In fact Dr Robinson, who is a Chartered Psychologist and a member of the Society’s Division of Health Psychology, believes exploring the universe of Doctor Who is psychologically helpful, especially for children, in many ways:
“Issues which may be difficult to talk about in the real world – for example death, separation or oppression – can be easier to discuss when they involve aliens in a far-off fantasy world.
“The Doctor and his companions can also act as positive role models for children. The show never encourages the use of violence – the Doctor never carries a gun, for instance. And it has plenty of strong female characters. Rosie Martha, Donna and Amy have all been quite feisty.”

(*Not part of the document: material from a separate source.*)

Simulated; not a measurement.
{"formula": "PrAlO3", "space_group": "R-3c", "property": "the electronic and static permittivities, Born charges and optical vibrations at Γ", "method": {"name": "the dielectric response, starting from the crystal as relaxed in r²SCAN0", "program": "our DFT code", "run_in": "r²SCAN0", "as_run": ["Our DFT code calculated the response to a field and the vibrations at Γ by perturbation theory in r²SCAN0, for the relaxed crystal."], "by_quantity": ["birefringence: r²SCAN0, of the electrons alone, at long wavelengths; in size", "refractive index: r²SCAN0, of the electrons alone, at long wavelengths"], "in_general": "Perturbation theory gives the electronic permittivity and, except in most magnets, the Born charges. Where it can't take the ground state's functional, another stands in. Harmonic vibrations give the ions' part. Against measurements, r²SCAN's electronic permittivity was typically 5% off (HSE06's 2%), at worst 31% high or 66% low, and the top frequency 3%. Across 120 crystals, r²SCAN's static permittivity was typically 4% off below 20, and 21% above. Our DFT code gives the electrons' response and force constants. A repeat uses VASP. Our own scripts take slopes where runs give only forces or Berry phases, impose symmetry and sum rules, find the modes, and apply Gonze and Lee's formulas.", "caveats": ["Our PAW files hold the 4f electrons of Pr in the core, as those of a trivalent ion, so its 4f moments and levels are left out unless a method treats that shell by name."]}, "notes": ["Our DFT code calculated the response to a field and the vibrations at Γ by perturbation theory in r²SCAN0, for the relaxed crystal."], "values": {"electronic_permittivity": 3.93, "static_permittivity": 21.8, "refractive_index": 1.982, "birefringence": 0.018, "lowest_optical_vibration_at_Γ_in_cm⁻¹": 61, "highest_vibration_at_Γ_without_the_longitudinal_shift_in_cm⁻¹": 799, "highest_vibration_at_Γ_with_the_longitudinal_shift_in_cm⁻¹": 799}, "structure": {"cell": {"a": 5.321, "c": 12.925}, "sites": [["Pr", "6a", 0, 0, 0.25], ["Al", "6b", 0, 0, 0], ["O", "18e", 0.4605, 0, 0.25]], "relaxed_in": "r²SCAN0", "starting_structure": "a calculated one from the Materials Project"}, "notes_on_the_results": {"notes": ["Electronic permittivity ε∞, with the ions held: 3.95 in the plane of a and b and 3.88 along c, with a mean of 3.93. Well below the gap and above the vibrations, the mean gives a refractive index of 1.982, and the birefringence is 0.018, with the lower index for a field along c.", "Born charges in e, as means over directions: Pr +4.21, Al +2.96, O −2.39.", "Static permittivity, with the ions free and the cell held: 19.7 in the plane of a and b and 26.0 along c, with a mean of 21.8. Of the 17.8 that the ions add to the mean, 7.41 comes from the vibration at 204 cm⁻¹ (kinetic energy 51% O, 33% Pr and 16% Al), 6.04 from that at 168 cm⁻¹ (54% O, 34% Pr and 13% Al) and 2.86 from that at 448 cm⁻¹ (64% Al and 35% O). The polar vibrations' mean frequency, weighted by what each adds and taken over inverse squares, is 207 cm⁻¹.", "Optical vibrations at Γ, without the longitudinal shift, run from 61 to 799 cm⁻¹, and number 27. The lowest one's kinetic energy is 92% O, and the highest one's 100% O. With the field that a long polar wave brings, the polar vibrations reach 771 cm⁻¹ at most, so the highest frequency is still the 799 of one that isn't polar."]}, "run_times": {"this_calculation": ["Our DFT code, r²SCAN0 DFPT Γ-point phonons with their ground state (10 atoms, 108 k-points): 4.5 min on 16 vCPUs (AMD EPYC).", "Our DFT code, r²SCAN0 single point (10 atoms, 3×3×3 k-mesh): 7 s on 16 vCPUs (AMD EPYC).", "Our DFT code, r²SCAN0 DFPT permittivity and Born charges with their ground state, 2 runs (10 atoms): 34 s (3×3×3 k-mesh) and 89 s (108 k-points) on 16 vCPUs (AMD EPYC).", "Together these used 1.8 vCPU-hours."]}}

Dr Robinson is also interested in the significance of the Doctor’s regular ‘regenerations’, which take place when a new actor takes over the role. These involve the character changing his whole physical appearance and character in a matter of hours.
She sees these as an extreme form of a process that we all undergo through life:
“Psychologists are interested in the way we ‘regenerate’ from childhood through teenage years and into adulthood. Human development is a more gradual process than the Doctor’s, but even so we also undergo amazing transformations. Over the course of a lifetime we will grow and change quite radically, with our brains fundamentally rewiring neural circuits at certain points in our development.”
As to the psychology of Doctor Who himself, Dr Robinson says fans will know that the last two regenerations have not led him to display any signs of the stroppiness or anger than can accompany major developmental change – especially in the teenage years.
“Really geeky Doctor Who fans with remember than Colin Baker, the sixth Doctor, did face some adaptation problems after regeneration.”